**Exercise goal:** What you return should match the data below exactly, with every entry reproduced.
═══ Supplied data
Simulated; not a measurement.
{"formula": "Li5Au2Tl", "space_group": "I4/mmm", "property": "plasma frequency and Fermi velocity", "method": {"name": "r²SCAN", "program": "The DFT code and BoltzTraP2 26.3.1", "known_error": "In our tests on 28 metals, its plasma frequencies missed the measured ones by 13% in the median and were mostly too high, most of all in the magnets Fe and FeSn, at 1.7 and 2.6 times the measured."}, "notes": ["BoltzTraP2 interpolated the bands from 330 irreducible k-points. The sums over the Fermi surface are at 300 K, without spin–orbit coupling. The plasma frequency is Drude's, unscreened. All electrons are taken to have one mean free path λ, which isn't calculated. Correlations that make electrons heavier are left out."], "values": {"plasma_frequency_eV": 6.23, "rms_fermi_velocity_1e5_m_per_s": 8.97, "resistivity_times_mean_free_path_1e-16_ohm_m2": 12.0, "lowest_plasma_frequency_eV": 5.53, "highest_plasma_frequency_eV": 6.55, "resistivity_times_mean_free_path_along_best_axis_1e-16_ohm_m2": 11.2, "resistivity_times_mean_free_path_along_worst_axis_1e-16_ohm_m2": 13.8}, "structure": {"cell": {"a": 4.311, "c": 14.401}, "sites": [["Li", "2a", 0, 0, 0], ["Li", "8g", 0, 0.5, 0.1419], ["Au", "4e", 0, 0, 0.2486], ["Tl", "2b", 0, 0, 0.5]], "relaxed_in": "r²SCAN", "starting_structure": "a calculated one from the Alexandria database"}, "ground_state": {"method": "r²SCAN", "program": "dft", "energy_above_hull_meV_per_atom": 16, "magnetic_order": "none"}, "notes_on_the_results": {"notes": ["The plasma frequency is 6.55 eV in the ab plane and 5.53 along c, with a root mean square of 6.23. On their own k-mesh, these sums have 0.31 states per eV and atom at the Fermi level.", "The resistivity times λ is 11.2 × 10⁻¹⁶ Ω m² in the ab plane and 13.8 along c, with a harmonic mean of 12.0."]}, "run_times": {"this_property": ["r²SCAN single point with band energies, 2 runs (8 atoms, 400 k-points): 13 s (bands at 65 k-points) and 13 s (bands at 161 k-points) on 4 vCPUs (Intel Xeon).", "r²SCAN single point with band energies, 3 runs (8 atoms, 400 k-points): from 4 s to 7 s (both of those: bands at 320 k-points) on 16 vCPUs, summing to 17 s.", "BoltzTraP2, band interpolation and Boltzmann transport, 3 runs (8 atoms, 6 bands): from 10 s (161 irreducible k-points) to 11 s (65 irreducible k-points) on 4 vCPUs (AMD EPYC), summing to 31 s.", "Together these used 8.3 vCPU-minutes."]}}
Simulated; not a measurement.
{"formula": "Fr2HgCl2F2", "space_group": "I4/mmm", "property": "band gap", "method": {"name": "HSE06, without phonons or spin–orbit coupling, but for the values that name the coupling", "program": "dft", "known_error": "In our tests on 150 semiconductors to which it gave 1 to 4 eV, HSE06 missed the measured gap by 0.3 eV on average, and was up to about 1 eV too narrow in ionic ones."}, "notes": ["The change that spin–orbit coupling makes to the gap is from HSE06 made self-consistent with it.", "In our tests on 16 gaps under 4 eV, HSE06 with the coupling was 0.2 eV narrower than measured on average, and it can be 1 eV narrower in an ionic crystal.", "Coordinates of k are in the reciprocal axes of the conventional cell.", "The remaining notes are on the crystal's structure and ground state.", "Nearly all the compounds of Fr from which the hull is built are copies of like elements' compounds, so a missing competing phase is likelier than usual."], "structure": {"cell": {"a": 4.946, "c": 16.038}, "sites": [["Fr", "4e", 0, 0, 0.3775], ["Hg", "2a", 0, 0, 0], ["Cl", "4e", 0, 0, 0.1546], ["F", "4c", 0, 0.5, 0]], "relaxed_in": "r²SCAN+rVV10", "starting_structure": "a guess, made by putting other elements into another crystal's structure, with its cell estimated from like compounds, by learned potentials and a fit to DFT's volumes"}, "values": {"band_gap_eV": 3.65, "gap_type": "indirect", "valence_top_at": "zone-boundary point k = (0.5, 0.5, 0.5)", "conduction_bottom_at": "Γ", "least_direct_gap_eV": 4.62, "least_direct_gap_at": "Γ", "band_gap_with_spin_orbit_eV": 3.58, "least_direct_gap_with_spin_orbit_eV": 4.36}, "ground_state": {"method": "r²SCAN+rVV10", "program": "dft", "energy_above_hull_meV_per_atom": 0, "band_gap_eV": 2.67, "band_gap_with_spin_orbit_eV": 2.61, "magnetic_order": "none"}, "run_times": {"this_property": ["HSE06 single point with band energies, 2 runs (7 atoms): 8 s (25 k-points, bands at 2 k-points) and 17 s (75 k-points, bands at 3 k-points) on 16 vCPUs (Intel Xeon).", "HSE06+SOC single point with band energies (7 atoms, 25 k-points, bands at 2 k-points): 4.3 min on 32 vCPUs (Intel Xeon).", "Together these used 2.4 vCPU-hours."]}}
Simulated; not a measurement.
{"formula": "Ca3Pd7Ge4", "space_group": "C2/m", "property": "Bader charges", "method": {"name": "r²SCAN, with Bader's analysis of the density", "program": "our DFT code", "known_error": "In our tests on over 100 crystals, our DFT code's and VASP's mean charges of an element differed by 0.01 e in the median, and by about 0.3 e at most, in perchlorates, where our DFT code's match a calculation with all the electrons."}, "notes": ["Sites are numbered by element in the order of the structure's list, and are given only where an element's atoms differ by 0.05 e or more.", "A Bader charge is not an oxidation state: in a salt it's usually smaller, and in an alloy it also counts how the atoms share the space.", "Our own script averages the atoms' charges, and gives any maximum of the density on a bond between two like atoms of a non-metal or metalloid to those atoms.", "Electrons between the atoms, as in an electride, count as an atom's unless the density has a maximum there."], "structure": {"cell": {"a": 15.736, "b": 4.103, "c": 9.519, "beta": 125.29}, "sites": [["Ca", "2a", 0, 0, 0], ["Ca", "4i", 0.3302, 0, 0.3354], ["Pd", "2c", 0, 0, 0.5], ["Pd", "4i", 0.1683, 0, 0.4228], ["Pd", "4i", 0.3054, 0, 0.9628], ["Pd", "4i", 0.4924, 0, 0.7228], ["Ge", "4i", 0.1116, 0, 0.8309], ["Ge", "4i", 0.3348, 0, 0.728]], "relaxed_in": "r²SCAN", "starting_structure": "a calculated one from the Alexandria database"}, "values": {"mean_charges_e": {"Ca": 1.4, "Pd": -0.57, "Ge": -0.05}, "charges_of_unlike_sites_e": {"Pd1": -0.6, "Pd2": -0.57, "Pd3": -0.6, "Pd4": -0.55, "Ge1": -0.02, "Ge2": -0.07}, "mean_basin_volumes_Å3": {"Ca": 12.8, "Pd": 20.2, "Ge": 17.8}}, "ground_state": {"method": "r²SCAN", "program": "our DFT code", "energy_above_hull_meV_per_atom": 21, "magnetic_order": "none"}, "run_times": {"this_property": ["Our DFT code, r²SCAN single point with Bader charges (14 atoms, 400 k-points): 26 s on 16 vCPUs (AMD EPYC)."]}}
══════
**Your response:**
Simulated; not a measurement.
{"formula": "Li5Au2Tl", "space_group": "I4/mmm", "property": "plasma frequency and Fermi velocity", "method": {"name": "r²SCAN", "program": "The DFT code and BoltzTraP2 26.3.1", "known_error": "In our tests on 28 metals, its plasma frequencies missed the measured ones by 13% in the median and were mostly too high, most of all in the magnets Fe and FeSn, at 1.7 and 2.6 times the measured."}, "notes": ["BoltzTraP2 interpolated the bands from 330 irreducible k-points. The sums over the Fermi surface are at 300 K, without spin–orbit coupling. The plasma frequency is Drude's, unscreened. All electrons are taken to have one mean free path λ, which isn't calculated. Correlations that make electrons heavier are left out."], "values": {"plasma_frequency_eV": 6.23, "rms_fermi_velocity_1e5_m_per_s": 8.97, "resistivity_times_mean_free_path_1e-16_ohm_m2": 12.0, "lowest_plasma_frequency_eV": 5.53, "highest_plasma_frequency_eV": 6.55, "resistivity_times_mean_free_path_along_best_axis_1e-16_ohm_m2": 11.2, "resistivity_times_mean_free_path_along_worst_axis_1e-16_ohm_m2": 13.8}, "structure": {"cell": {"a": 4.311, "c": 14.401}, "sites": [["Li", "2a", 0, 0, 0], ["Li", "8g", 0, 0.5, 0.1419], ["Au", "4e", 0, 0, 0.2486], ["Tl", "2b", 0, 0, 0.5]], "relaxed_in": "r²SCAN", "starting_structure": "a calculated one from the Alexandria database"}, "ground_state": {"method": "r²SCAN", "program": "dft", "energy_above_hull_meV_per_atom": 16, "magnetic_order": "none"}, "notes_on_the_results": {"notes": ["The plasma frequency is 6.55 eV in the ab plane and 5.53 along c, with a root mean square of 6.23. On their own k-mesh, these sums have 0.31 states per eV and atom at the Fermi level.", "The resistivity times λ is 11.2 × 10⁻¹⁶ Ω m² in the ab plane and 13.8 along c, with a harmonic mean of 12.0."]}, "run_times": {"this_property": ["r²SCAN single point with band energies, 2 runs (8 atoms, 400 k-points): 13 s (bands at 65 k-points) and 13 s (bands at 161 k-points) on 4 vCPUs (Intel Xeon).", "r²SCAN single point with band energies, 3 runs (8 atoms, 400 k-points): from 4 s to 7 s (both of those: bands at 320 k-points) on 16 vCPUs, summing to 17 s.", "BoltzTraP2, band interpolation and Boltzmann transport, 3 runs (8 atoms, 6 bands): from 10 s (161 irreducible k-points) to 11 s (65 irreducible k-points) on 4 vCPUs (AMD EPYC), summing to 31 s.", "Together these used 8.3 vCPU-minutes."]}}
Simulated; not a measurement.
{"formula": "Fr2HgCl2F2", "space_group": "I4/mmm", "property": "band gap", "method": {"name": "HSE06, without phonons or spin–orbit coupling, but for the values that name the coupling", "program": "dft", "known_error": "In our tests on 150 semiconductors to which it gave 1 to 4 eV, HSE06 missed the measured gap by 0.3 eV on average, and was up to about 1 eV too narrow in ionic ones."}, "notes": ["The change that spin–orbit coupling makes to the gap is from HSE06 made self-consistent with it.", "In our tests on 16 gaps under 4 eV, HSE06 with the coupling was 0.2 eV narrower than measured on average, and it can be 1 eV narrower in an ionic crystal.", "Coordinates of k are in the reciprocal axes of the conventional cell.", "The remaining notes are on the crystal's structure and ground state.", "Nearly all the compounds of Fr from which the hull is built are copies of like elements' compounds, so a missing competing phase is likelier than usual."], "structure": {"cell": {"a": 4.946, "c": 16.038}, "sites": [["Fr", "4e", 0, 0, 0.3775], ["Hg", "2a", 0, 0, 0], ["Cl", "4e", 0, 0, 0.1546], ["F", "4c", 0, 0.5, 0]], "relaxed_in": "r²SCAN+rVV10", "starting_structure": "a guess, made by putting other elements into another crystal's structure, with its cell estimated from like compounds, by learned potentials and a fit to DFT's volumes"}, "values": {"band_gap_eV": 3.65, "gap_type": "indirect", "valence_top_at": "zone-boundary point k = (0.5, 0.5, 0.5)", "conduction_bottom_at": "Γ", "least_direct_gap_eV": 4.62, "least_direct_gap_at": "Γ", "band_gap_with_spin_orbit_eV": 3.58, "least_direct_gap_with_spin_orbit_eV": 4.36}, "ground_state": {"method": "r²SCAN+rVV10", "program": "dft", "energy_above_hull_meV_per_atom": 0, "band_gap_eV": 2.67, "band_gap_with_spin_orbit_eV": 2.61, "magnetic_order": "none"}, "run_times": {"this_property": ["HSE06 single point with band energies, 2 runs (7 atoms): 8 s (25 k-points, bands at 2 k-points) and 17 s (75 k-points, bands at 3 k-points) on 16 vCPUs (Intel Xeon).", "HSE06+SOC single point with band energies (7 atoms, 25 k-points, bands at 2 k-points): 4.3 min on 32 vCPUs (Intel Xeon).", "Together these used 2.4 vCPU-hours."]}}
Simulated; not a measurement.
{"formula": "Ca3Pd7Ge4", "space_group": "C2/m", "property": "Bader charges", "method": {"name": "r²SCAN, with Bader's analysis of the density", "program": "our DFT code", "known_error": "In our tests on over 100 crystals, our DFT code's and VASP's mean charges of an element differed by 0.01 e in the median, and by about 0.3 e at most, in perchlorates, where our DFT code's match a calculation with all the electrons."}, "notes": ["Sites are numbered by element in the order of the structure's list, and are given only where an element's atoms differ by 0.05 e or more.", "A Bader charge is not an oxidation state: in a salt it's usually smaller, and in an alloy it also counts how the atoms share the space.", "Our own script averages the atoms' charges, and gives any maximum of the density on a bond between two like atoms of a non-metal or metalloid to those atoms.", "Electrons between the atoms, as in an electride, count as an atom's unless the density has a maximum there."], "structure": {"cell": {"a": 15.736, "b": 4.103, "c": 9.519, "beta": 125.29}, "sites": [["Ca", "2a", 0, 0, 0], ["Ca", "4i", 0.3302, 0, 0.3354], ["Pd", "2c", 0, 0, 0.5], ["Pd", "4i", 0.1683, 0, 0.4228], ["Pd", "4i", 0.3054, 0, 0.9628], ["Pd", "4i", 0.4924, 0, 0.7228], ["Ge", "4i", 0.1116, 0, 0.8309], ["Ge", "4i", 0.3348, 0, 0.728]], "relaxed_in": "r²SCAN", "starting_structure": "a calculated one from the Alexandria database"}, "values": {"mean_charges_e": {"Ca": 1.4, "Pd": -0.57, "Ge": -0.05}, "charges_of_unlike_sites_e": {"Pd1": -0.6, "Pd2": -0.57, "Pd3": -0.6, "Pd4": -0.55, "Ge1": -0.02, "Ge2": -0.07}, "mean_basin_volumes_Å3": {"Ca": 12.8, "Pd": 20.2, "Ge": 17.8}}, "ground_state": {"method": "r²SCAN", "program": "our DFT code", "energy_above_hull_meV_per_atom": 21, "magnetic_order": "none"}, "run_times": {"this_property": ["Our DFT code, r²SCAN single point with Bader charges (14 atoms, 400 k-points): 26 s on 16 vCPUs (AMD EPYC)."]}}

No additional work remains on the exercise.